Heavy rain last year has led to the decline in area under cotton. From about 92,000 hectares last time cotton is expected to be grown on nearly 76,000 hectares this year, while area under basmati has doubled from about 36,000 hectares to the expected 72,000 hectares this year in Muktsar.
Despite decline in the area under cotton, the shift has been more towards basmati instead of paddy. Surprisingly, the area under paddy in the district is expected to be nearly 55,000 hectares, which is less than that for cotton and basmati.
"We wanted to bring in diversification and we are satisfied that the farmers have not increased area under paddy. Instead of paddy, area under cotton and paddy has gone to basmati. Basmati helps arrest declining level of sub-soil water and needs less input costs," Beant Singh, chief agriculture officer, Muktsar, said.
But farmers believe that diversification was not on the mind of many. "Heavy rain played havoc on the cotton crop last year and it was badly damaged on a large area. So most cotton growers, too, chose to transplant bamasti instead of paddy because basmati fetches much better prices last year. As cotton takes more time to mature and is a labour-intensive crop, basmati was the only option before farmers," Sukhdev Singh, a farmer from a Muktsar village, said.

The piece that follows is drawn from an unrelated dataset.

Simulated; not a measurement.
{"title": "Dissociative adsorption, on bare W(110): BCl₃ dissociates at its bond to Cl", "sort": "dissociative adsorption", "process": "Steps of this sort occur in chemical vapour and atomic layer deposition. These molecules and this surface are one of many combinations that were calculated for comparison, and need not be a working process.", "equation": "BCl₃ → BCl₂* + Cl*", "notation": "A star marks what is bound to the surface.", "surface": "bare W(110)", "molecules": ["BCl₃, boron trichloride"], "series": [{"series": "on several surfaces: BCl₃ dissociates at its bond to Cl", "what_changes": "the surface", "here": "bare W(110)"}, {"series": "on bare W(110): MCl₃ dissociates at its bond to Cl", "what_changes": "the central atom M", "here": "B"}, {"series": "on bare W(110): BL₃ dissociates at its bond to L", "what_changes": "the ligand L", "here": "Cl"}], "method": {"slab": "The slab was cut from the bulk crystal, with 4 atomic layers. The lowest 2 are held at the bulk's places. The cell has r²SCAN+rVV10's own lattice constants. For this record DFT relaxed all but the 32 held atoms of the slab's 64 (W₆₄), in a periodic cell of 10.95 by 10.95 Å at 109° (1.13 nm²) that is 22.5 Å high.", "dft": "Plane-wave PAW DFT in our DFT code, with a cutoff of 510 eV (around which the plane waves fade out), a 3×3 mesh of k-points centred on Γ, Gaussian smearing of 0.2 eV and a dipole correction. Each gas is one molecule in a box, at the same cutoff. Structures were converged on r²SCAN+rVV10's own forces, to 0.03 eV/Å unless a doubt says otherwise, by our optimiser, in which a learned potential only chooses the next point. Each energy is then a single point with a search for lower electronic states, magnetic ones included. The values in rev-vdW-DF2 and RPBE are such single points on r²SCAN+rVV10's structures, and not those methods' own minima or saddles. RPBE has no dispersion term, so can put a state that dispersion binds, as it does a large adsorbed molecule, far too high.", "search": "Paths were searched with the potential PET-MAD (PET-MAD-S 1.6, learned from r²SCAN without spin), with D3(BJ) added. From 6 choices of reacting atoms it relaxed 215 poses with the bonds half made, tried to climb from 27 of them to saddles, and drove the bonds from 20 other starts, and found 45 paths, repeats included. The choices were of these sorts: over one W atom; with the molecule's B brought to a W atom bonded to ten W, and its Cl to a W atom bonded to ten W. A second learned potential made 143 further searches for saddles and relaxed 200 poses of the adsorbed gas. 7 of the lowest paths were then tried in DFT. The record gives one that runs downhill from the gas if there is one, and otherwise the lowest, preferring those without side reactions. Each saddle has a negative curvature in DFT, and was followed down on both sides. A lower path, or another reaction altogether, may exist. Any barrier between the gas and the path's start wasn't searched for in DFT.", "zero_point_terms": "They are harmonic, from the vibrations of 6 atoms at and around the reacting bonds, with all the others held.", "warnings": "The optimiser's points go through the program's interface for dynamics, which can warn of a trajectory's energy whenever the search jumps to an unrelated structure. A real change of electronic state at a given structure shows against its single point, and is then listed as a doubt."}, "known_errors": ["This sort of step missed our check against measurements. Against 10 barriers from the gas to the dissociation of H₂, CH₄ and NH₃ on elemental metals, derived from experiments, r²SCAN+rVV10 was off by 0.34 eV on average (55% of their mean size), and too low in 9. Of 24 differences over 0.3 eV between those cases, r²SCAN+rVV10 had the right sign in 24, and was off by 0.26 eV (35%) on average. Most of the references are for a rigid face, where ours relaxes. That of H₂ on Ru is on the way in from the gas, where ours is a later saddle. No precursor was checked.", "In 97 random steps of this kind, searched with one potential, a second search with twice the tries found a path more than 0.1 eV lower, or one with no barrier, in 16, where barriers averaged 0.9 eV. Three slower ones hadn't ended, and neither search can find a mechanism that wasn't among its routes.", "On our structures, mostly of non-metals, VASP's single points repeated 133 of r²SCAN+rVV10's barriers to 0.008 eV on average (1% of their mean size), and 159 reaction energies to 0.012 eV (1%). A finer k-mesh moved such values by under 0.01 eV on average (under 1%), and by 0.17 eV at most.", "Energies are electronic ones, extrapolated to no smearing, with no zero-point, thermal or entropy terms and no spin–orbit coupling. They hold for this slab and coverage, and the slab's size wasn't varied for this case."], "reacting_bonds": {"site_and_mechanism": "with the molecule's B brought to a W atom bonded to ten W, and its Cl to a W atom bonded to ten W", "bonds_to_break": ["B65–Cl67"], "pairs_that_the_search_drew_together":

More area would have gone under basmati if the agriculture department had not warned farmers of glut this year. Many farmers changed their mind just before the sowing of basmati.
Now paddy is expected to be grown over about 55,000 hectares while both basmati and cotton are expected to be on 75,000 in Muktsar district. The area under paddy has come down to nearly half from about 1 lakh hectares in the last two years.
While the area under basmati doubled in Muktsar, it is expected to go up three-fold in Faridkot, from about 8,000 hectares last year to about 21,000 this year. But cotton is expected to remain on the same area in Faridkot district.
The low prices of cotton against the surprisingly higher rates of basmati have also kept farmers away from growing cotton. "Farmers continued to wait for months that the price of cotton would increase as rain had spoilt the crop on most of the area in the region.
The cotton price, however, remained `5,000 per quintal on average. But on the other hand, the prices of basmati increased to about `4,500 per quintal from the usual price of about `2,500 per quintal previous years," Jagga Singh, a farmer from Niamiwala village in Faridkot, said. It led most farmers to opt for bsasmati over paddy or cotton.